Locals’ fury as they face a 40-mile cross-county trek as town loses last bank | Personal Finance | Finance


Many Settle residents will be upset and angry that their town’s last bank branch has closed, with the nearest branch now around 20 miles away.

It is particularly concerning, as this could place vulnerable people in difficult situations, with no direct public transport options.

Sadly, it isn’t the first community to lose its last bank branch in town, and it won’t be the last. Closed bank branches aren’t just high street eyesores, they are barriers to some of
the most vulnerable people in our society accessing vital in-person services. The risk of some members of society – the elderly, people on lower incomes, small business owners and those living with disabilities – being cut adrift is extremely concerning.

When bank branches close, customers are often directed to their nearest Post Office. They can provide a lifeline, but don’t offer full services.

Industry proposals to plug the gaps left by closed branches, such as shared banking hubs, are welcomed but aren’t yet at sufficient scale to act as suitable replacements.

Since 2015, the UK has lost some 5,597 branches. Yet only 80 shared hubs have been announced, while just seven actually run.
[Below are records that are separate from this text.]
Relaxed structures: Hf2VC3

Films of Hf2VC3 with (110) faces were cut to different thicknesses. Each has the bulk's composition, and bare surfaces. Indices refer to the conventional cell of the ordered crystal (I4/mmm). On the cubic axes of the simpler crystal in which V and Hf aren't told apart, (110) is of the type {100}. The in-plane lattice was held at the bulk's, and all atoms relaxed.

The (110) surface of Hf2VC3 (I4/mmm), 4.5 Å film, relaxed in r2SCAN:
12
Lattice="7.0626 -0.0032 0 -1.4452 4.284 0 0 0 15.243" pbc="T T F"
Hf 2.085 0.703 6.507
C 4.314 1.455 6.499
C 1.304 2.826 6.499
Hf 3.532 3.577 6.507
C 0 0 6.587
V -0.723 2.142 6.731
V 0 0 8.512
C 2.026 0.684 8.744
Hf 4.255 1.435 8.736
C -0.723 2.142 8.656
Hf 1.362 2.845 8.736
C 3.591 3.597 8.744

The (110) surface of Hf2VC3 (I4/mmm), 4.5 Å film, relaxed in PBEsol:
12
Lattice="7.0156 -0.001 0 -1.4343 4.2516 0 0 0 15.243" pbc="T T F"
Hf 2.074 0.7 6.514
C 4.287 1.446 6.498
C 1.294 2.804 6.498
Hf 3.508 3.551 6.514
C 0 0 6.583
V -0.717 2.126 6.731
V 0 0 8.512
C 2.011 0.679 8.745
Hf 4.225 1.425 8.729
C -0.717 2.126 8.66
Hf 1.357 2.825 8.729
C 3.57 3.572 8.745

The (110) surface of Hf2VC3 (I4/mmm), 6.7 Å film, relaxed in r2SCAN:
18
Lattice="7.0626 -0.0032 0 -1.4452 4.284 0 0 0 17.4861" pbc="T T F"
C 4.338 1.463 6.448
C 1.28 2.817 6.448
Hf 2.063 0.696 6.521
Hf 3.554 3.585 6.521
C 0 0 6.64
V -0.723 2.142 6.791
V 0 0 8.743
C 2.056 0.694 8.743
Hf 4.23 1.427 8.743
C -0.723 2.142 8.743
Hf 1.387 2.854 8.743
C 3.561 3.587 8.743
V -0.723 2.142 10.695
C 0 0 10.846
Hf 2.063 0.696 10.965
C 4.338 1.463 11.038
C 1.28 2.817 11.038
Hf 3.554 3.585 10.965

The (110) surface of Hf2VC3 (I4/mmm), 6.7 Å film, relaxed in PBEsol:
18
Lattice="7.0156 -0.001 0 -1.4343 4.2516 0 0 0 17.4861" pbc="T T F"
Hf 2.057 0.694 6.538
C 4.307 1.453 6.451
C 1.275 2.798 6.451
Hf 3.525 3.557 6.538
C 0 0 6.65
V -0.717 2.126 6.796
V 0 0 8.743
C 2.041 0.689 8.743
Hf 4.201 1.417 8.743
C -0.717 2.126 8.743
Hf 1.381 2.833 8.743
C 3.54 3.562 8.743
V -0.717 2.126 10.69
C 0 0 10.837
Hf 2.057 0.694 10.948
Hf 3.525 3.557 10.948
C 4.307 1.453 11.035
C 1.275 2.798 11.035

The (110) surface of Hf2VC3 (I4/mmm), 9.0 Å film, relaxed in r2SCAN:
24
Lattice="7.0626 -0.0032 0 -1.4452 4.284 0 0 0 19.7291" pbc="T T F"
C 4.343 1.465 6.439
C 1.274 2.816 6.439
Hf 2.056 0.693 6.51
Hf 3.562 3.587 6.51
C 0 0 6.66
V -0.723 2.142 6.801
C 2.053 0.692 8.709
C -0.723 2.142 8.735
C 3.565 3.588 8.709
V 0 0 8.781
Hf 4.241 1.431 8.757
Hf 1.376 2.85 8.757
V -0.723 2.142 10.948
C 0 0 10.994
Hf 2.099 0.708 10.972
C 4.287 1.446 11.021
C 1.33 2.834 11.021
Hf 3.518 3.573 10.972
V 0 0 12.928
C -0.723 2.142 13.069
Hf 4.284 1.445 13.219
Hf 1.333 2.835 13.219
C 1.997 0.674 13.291
C 3.621 3.607 13.291

The (110) surface of Hf2VC3 (I4/mmm), 9.0 Å film, relaxed in PBEsol:
24
Lattice="7.0156 -0.001 0 -1.4343 4.2516 0 0 0 19.7291" pbc="T T F"
C 4.31 1.454 6.45
C 1.272 2.797 6.45
Hf 2.049 0.691 6.532
Hf 3.533 3.559 6.532
C 0 0 6.674
V -0.717 2.126 6.818
C 2.037 0.687 8.718
C 3.545 3.563 8.718
V 0 0 8.797
Hf 4.211 1.42 8.764
C -0.717 2.126 8.755
Hf 1.371 2.83 8.764
V -0.717 2.126 10.933
C 0 0 10.974
Hf 2.088 0.704 10.965
C 4.262 1.438 11.011
C 1.32 2.813 11.011
Hf 3.493 3.546 10.965
V 0 0 12.911
C -0.717 2.126 13.055
Hf 4.25 1.434 13.197
Hf 1.332 2.817 13.197
C 1.989 0.671 13.279
C 3.593 3.58 13.279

Thanks to campaigning from Which? and other organisations including the Daily Express, in August the Government pledged to protect free access to cash withdrawals and deposits within certain minimum distances.

While it should mean that those living in areas which have seen their last branch close will be entitled to other facilities, it won’t replace all the services that were relied on.

The Financial Conduct Authority must therefore keep a close eye on developments and be ready to respond to specific issues that may arise in local communities.